**Supplied text:**
>>>>>
What we fail to recognize is that conditions must be right. There must be enough support (earth), desire (water) and commitment (fire) for the seed to even sprout. And that’s only the beginning.
Trust the longer journey. Architects know how to trust the longer journey—many don’t come into their own until they’re in their 60’s, as buildings are big creations and take time to come into being. Eels, storks, monarch butterflies and other creatures that travel untold distances to pro-create the next generation know how to trust the longer journey because the specific conditions of their (pro)creation are crucial.
In this warming Round of First Summer, we’re stoking and sustaining fire in the belly to support the hip opening later on in the practice, and also to stimulate digestion. We do this in simple, yet effective ways, especially through the fiery breathing practices, or pranayams, of Agni Sara and Breath of Fire.
Agni Sara is actually more of a practice, an action, than a breath since it’s done on the expelled and held-out, or suspended, exhale, which is called Bahya Kumbhaka. The pumping action of the belly muscles stimulates digestion and massages all of the internal organs, bringing your brain down into your belly in the process. Scientists have discovered neurological tissue in the gut that have led them to call the belly another brain, which fits in perfectly with our body metaphors here of having a “gut instinct” or learning to “follow your gut.”
Notice what your experience is of this practice. If you’re new to actively connecting with your gut, this may feel not only unfamiliar, but also uncomfortable. Growth is a stretch, a reach, and it often requires initial, temporary discomfort. We can actually learn to trust the discomfort as a hallmark that we’re on the right track, while keeping in mind your own ever-changing barometer of intense sensation. Challenge, growth, stretch, reach generally have intense sensations accompanying them. Be aware of keeping your jaw relaxed, so you’re not creating more tension than you’re releasing. Also keep your breath steady, since it is the bridge between mind and body.
Our other fire-stoking practice, Breath of Fire, is done while holding the poses of Cat and then Cow. Once you get the hang of Breath of Fire, this is a very simple practice since all you’re doing is sustaining the breathing while allowing the spine to curve towards the ground in Cow and then arching it towards the sky in Cat. However, this seemingly simple Kundalini Yoga practice is often far from easy or comfortable. This is where I really hope you’ll experience the process of what it means to stay committed.
<<<<<
**To do:**
a) Why does the yoga text call Agni Sara more of a practice, or an action, than a breath? Explain in one or two sentences.
b) Using the yoga text, answer each of these briefly:
(i) At what stage of life do many architects come into their own?
(ii) What have scientists discovered in the gut?
(iii) In which pose does the spine arch towards the sky?
c) Which things must there be enough of for the seed to sprout, according to the yoga text? List all of them, each with the word given in parentheses after it.

**Data:**
>>>>>
DFT results

We ran HSE06@PBE on NaBCl4 (space group Cmcm) and found that its theoretical lowest direct bandgap is 7.284 eV. When Fe2P-type Ni₂P (-2.4% uniaxial strain along [0001]) is calculated with r²SCAN, the DOS near EF (about ±0.2 eV) is 0.551 states/eV per atom and the uniaxial stress (tension positive) is -3.419 GPa. When YIn₂AlN₄ (space group I4/mmm, No. 139) (at 2 GPa) is calculated with HSE03, the theoretical lowest direct bandgap is 1.476 eV. When HfTi₃Si₄ (space group P2₁/m, No. 11) (P21/m order with 40% unlike pairs) is calculated with DFT-LDA, the V/N is 14.8 Å3/atom. When Na₇AgB₄O₁₀ (space group P1, No. 1) is calculated with PBE+D3 (remark: doubtful), the orientationally averaged effective hole mass (harmonic average) is 8.362 m_0. When wurtzite HgTe (space group P6₃mc, No. 186) (+2.4% biaxial strain in the (11-20) plane) is calculated with GGA-PBE, the lattice parameter a is 4.762 Å, the lattice parameter c is 7.903 Å, the mass per unit volume is 7.186 g/cm³, the mean distance to the closest neighbouring atom is 2.898 Å, the shortest Hg nearest-neighbour distance is 2.898 Å and the distance from mercury to the furthest atom in its first coordination sphere is 2.930 Å. Experimentally, unstrained HgTe (cubic, F-43m) has a density of 8.09 g/cm³. We ran GGA-PBE on Nb₃N₂ (space group R3̄m, No. 166) (on the lattice of Hf3N2) and found that its DOS near EF (about ±0.2 eV) is 0.508 states/eV per atom. We ran GGA-PBEsol on SnSiO₄ (space group P2₁/c, No. 14) (-1.2% biaxial strain in the (001) plane) and found that its theoretical band-gap energy is 2.21 eV. We ran GGA-PBEsol on Si₂GeO₆ (space group C222, No. 21) (+1% uniaxial strain along [100]) (remark: doubtful) and found that its orientationally averaged effective hole mass (harmonic average) is 2.829 m_0. We ran GGA-PBEsol on InGa₃N₄ (space group P3m1, No. 156) (+1% biaxial strain in the (0001) plane) and found that its strain energy Es is 2.531 meV/atom and its mean biaxial stress (tension positive) is 3.404 GPa. When Au₄PbSnP₄ (space group Amm2, No. 38) (-0.75% biaxial strain in the (001) plane) is calculated with GGA-PBE, the strain energy Es is 1.227 meV/atom and the mean biaxial stress (tension positive) is -1.287 GPa. We ran GGA-PBE on Ta₄N₅ (space group I4/m, No. 87) and found that its V/N is 11.3 Å3/atom. We ran GGA-PBEsol on Fe7Mo (space group Im-3m) (on the lattice of Fe7Co) and found that its DOS near EF (about ±0.2 eV) is 0.691 states/eV per atom, its spin polarization P close to the Fermi level is 12.04 % and its largest on-site spin moment is 2.283 μ_B. We ran GGA-PBEsol on Ti₅Ga₄ (space group P6₃/mcm, No. 193) (+2% uniaxial strain along [0001]) and found that its DOS near EF (about ±0.4 eV) is 1.061 states/eV per atom, its strain energy Es is 3.238 meV/atom and its uniaxial stress (tension positive) is 3.733 GPa. We ran vdW-DF-C09 on InOF (space group Fddd, No. 70) (remark: without LO-TO splitting) and found that its maximum zone-center phonon frequency (no LO-TO splitting) is 603 cm-1. When Ru₄Cu₃Al₃ (space group C2/m, No. 12) (+3% biaxial strain in the (001) plane) is calculated with r²SCAN, the V/N is 13.2 Å3/atom.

Calculated properties

## ZnTeO3 in Pnma, Li on Zn's site
the study of a defect (r2SCAN+rVV10, against HSE06's band edges) results
defect's formation energy in mid-gap, under the growth that favours it: -0.37 eV

## tetragonal Ru2Ta3O10 in No. 136
r2SCAN results
calculated band gap: 0.0 eV

## tetragonal Mg4InGa7Te16(001) surface in No. 81
r2SCAN results
surface energy: 0.3 J/m2

## Ta4Fe2Al in P6/mmm, (10-10) surface
r2SCAN results
surface energy: 2.7 J/m2

## monoclinic Zr8C2N(001) surface in No. 12
r2SCAN+rVV10 results
work function: 4.2 eV

## orthorhombic beryllium silicon nitride in No. 26
HSE06 results
remark: without LO-TO splitting
top optical phonon: 910 cm-1

## ZnInAsTe in Pmn21
r2SCAN+rVV10 results
binding energy of a hydrogen-like donor: 6.0 meV
orbital radius of a hydrogen-like donor: 98.1 Å
static permittivity that screens a point charge: 12.2

## tetragonal europium titanate(100) surface
r2SCAN results
remark: on (100), with the saddle 0.59 eV below the gas
barrier to splitting gaseous NH3 in r2SCAN: 0.00 eV

## tetragonal NaSr2YRu4Si4 in No. 123
r2SCAN results
density: 5.06 g/cm³
energy above competing phases: -1 meV/atom
cohesive energy: 5.12 eV/atom
states at Fermi level: 0.39 per eV per atom

## monoclinic Ca5Si2N6 in No. 12
r2SCAN results
electronic permittivity by r2SCAN: 4.77

## monoclinic Co2ScAl3O8 in No. 4
r2SCAN+U results
net moment: 0.0 μB/atom

## Se6S in C2
r2SCAN results
bulk modulus: 13 GPa

## rhombohedral Mg45Cd3N32(02-21) surface in No. 146
r2SCAN results
surface energy: 1.2 J/m2

## monoclinic Rh4GaGeAs2(011) surface in No. 6
RPBE results
remark: on the As side of (011), next to Rh
barrier to splitting gaseous H2 in RPBE: 0.23 eV
energy of H2's fragments side by side in RPBE: 0.11 eV

## BaPbGaTaO6 in F-43m
r2SCAN results
electronic permittivity by r2SCAN: 5.25

## tetragonal Cu15Sb4BTe20 in No. 82
r2SCAN results
density: 6.16 g/cm³
energy above competing phases: 52 meV/atom
cohesive energy: 3.05 eV/atom
states at Fermi level: 0.38 per eV per atom

## orthorhombic Hf3W5Se10Cl6F6 in No. 38
r2SCAN+rVV10 results
energy of formation: -1.8 eV/atom

## Ag16Cd7RuSi8Te8Se24 in Cm
r2SCAN+rVV10 results
largest atomic moment: 2.31 μB
magnetisation: 0.00 T
lead of parallel spins over the best other order: -5 meV per magnetic atom

## cubic Ni7Ge in No. 225
r2SCAN results
energy of formation: -0.1 eV/atom

## orthorhombic Pt3CuAl(151) surface in No. 63
r2SCAN results
work function: 5.2 eV

## monoclinic Zn2Al2Se5 in No. 4, As atom occupying a Se lattice site
the study of a defect (r2SCAN, along one configuration coordinate) results
room-temperature width of the acceptor's emission band: 0.35 eV
defect's Huang-Rhys factor: 15.2

## tetragonal Sr2FeTiO6 in No. 123
r2SCAN+U results
shear modulus: 112 GPa
Young's modulus: 277 GPa

## In7AlAs8 in P-42m
r2SCAN+rVV10 results
volume: 27 Å³/atom

## triclinic MgSc8SiS10 in No. 2
LDA results
bulk modulus: 82 GPa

DFT results

Ba4CuAgSb2O8 (space group #139)
functional: DFT (PBEsol)
heat of formation: -1.66 eV atom⁻¹

Cr-Rh compound CrRh5 (space group #65)
functional: DFT (PBEsol)
heat of formation: -0.09 eV atom⁻¹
<<<<<
**Answers by item:**
a) Agni Sara is done on the expelled and held-out, or suspended, exhale, which is called Bahya Kumbhaka. That is why it is described as more of a practice or action than a breath.

b)
(i) In their 60's
(ii) Neurological tissue
(iii) Cat

c)
- Support (earth)
- Desire (water)
- Commitment (fire)